Boyd did not comment during the hearing except to answer yes-or-no questions from the judge. He was tearful, and his beard had been shaven clean.
Two of Boyd's sons - Zakariya and Dylan - are among several other people charged in the case. A trial is scheduled for September.
Boyd was a drywall contractor who lived in an unassuming lakeside home south of Raleigh when prosecutors indicted him in July 2009 on charges of plotting terrorism and conspiring to support terrorism. Boyd's wife, Sabrina, has denied that her husband or sons were involved in any terrorist activity.
Boyd wore a red-and-white jumpsuit during the hearing and smiled at a few family members at the beginning and end of the session. He will be sentenced in about three months and could get as much as life in prison for one count and up to 15 years for the other.
Prosecutors said they had an array of evidence to use if the case went to trial, including hundreds of recorded phone calls and hundreds of e-mails. Prosecutors said Boyd became somewhat of a revered figure in the Raleigh-area Muslim community and that some believers, particularly young ones, turned to him for advice and that Boyd affirmed the need for waging violent jihad.
"He did so knowing that he had influence on these young people," said prosecutor John Bowler.
Family members declined to comment while leaving the courthouse. Prosecutors said Boyd is cooperating in the case.

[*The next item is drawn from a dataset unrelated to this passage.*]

DFT results

Calculations on Rb2SrCaAsP [Pm] (+1.5% uniaxial strain along [100]) with AM05 yield a calculated band gap of 1.1 eV.

With GAM, we obtain for Mn3Co4Al [Cmmm, #65] (+2.25% (001) biaxial strain, out-of-plane dimension fixed) a calculated band gap of 0.0 eV.

Calculations on PtPd3Fe4 [I4/mmm, #139] (NM calculation) with AM05 yield a calculated band gap of 0.0 eV.

Calculations on Ti2S3Te [P3m1, #156] with LDA+SOC yield a calculated band gap of 0.0 eV.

"This case drives home the point that homegrown terrorism is the greatest threat we're facing right now in the homeland," U.S. Attorney George Holding said outside the hearing. "The radicalization of Muslims here in our country is a very serious threat."
During an initial court hearing in 2009, federal authorities played audio tapes of Boyd talking about his disgust with the U.S. military, the honor of martyrdom and the need to protect Muslims at all costs. In one, a voice that authorities identified as Boyd says: "I love jihad. I love to stand there and fight for the sake of Allah."
The FBI has said agents seized some two dozen guns and more than 27,000 rounds of ammunition from Boyd's home. Authorities have previously said the men went on training expeditions in the weeks leading up to their arrest, practicing military tactics with armor-piercing bullets on a property in rural North Carolina.
Boyd grew up in the Washington, D.C., area and converted to Islam as a teenager. He traveled with his family and brother to Pakistan two decades ago, and prosecutors say they trained in terrorist camps and fought the Soviet Union.
In 1991, the Boyd brothers were convicted of robbing a bank in Pakistan, but a sentence that included amputations of a hand and foot was overturned.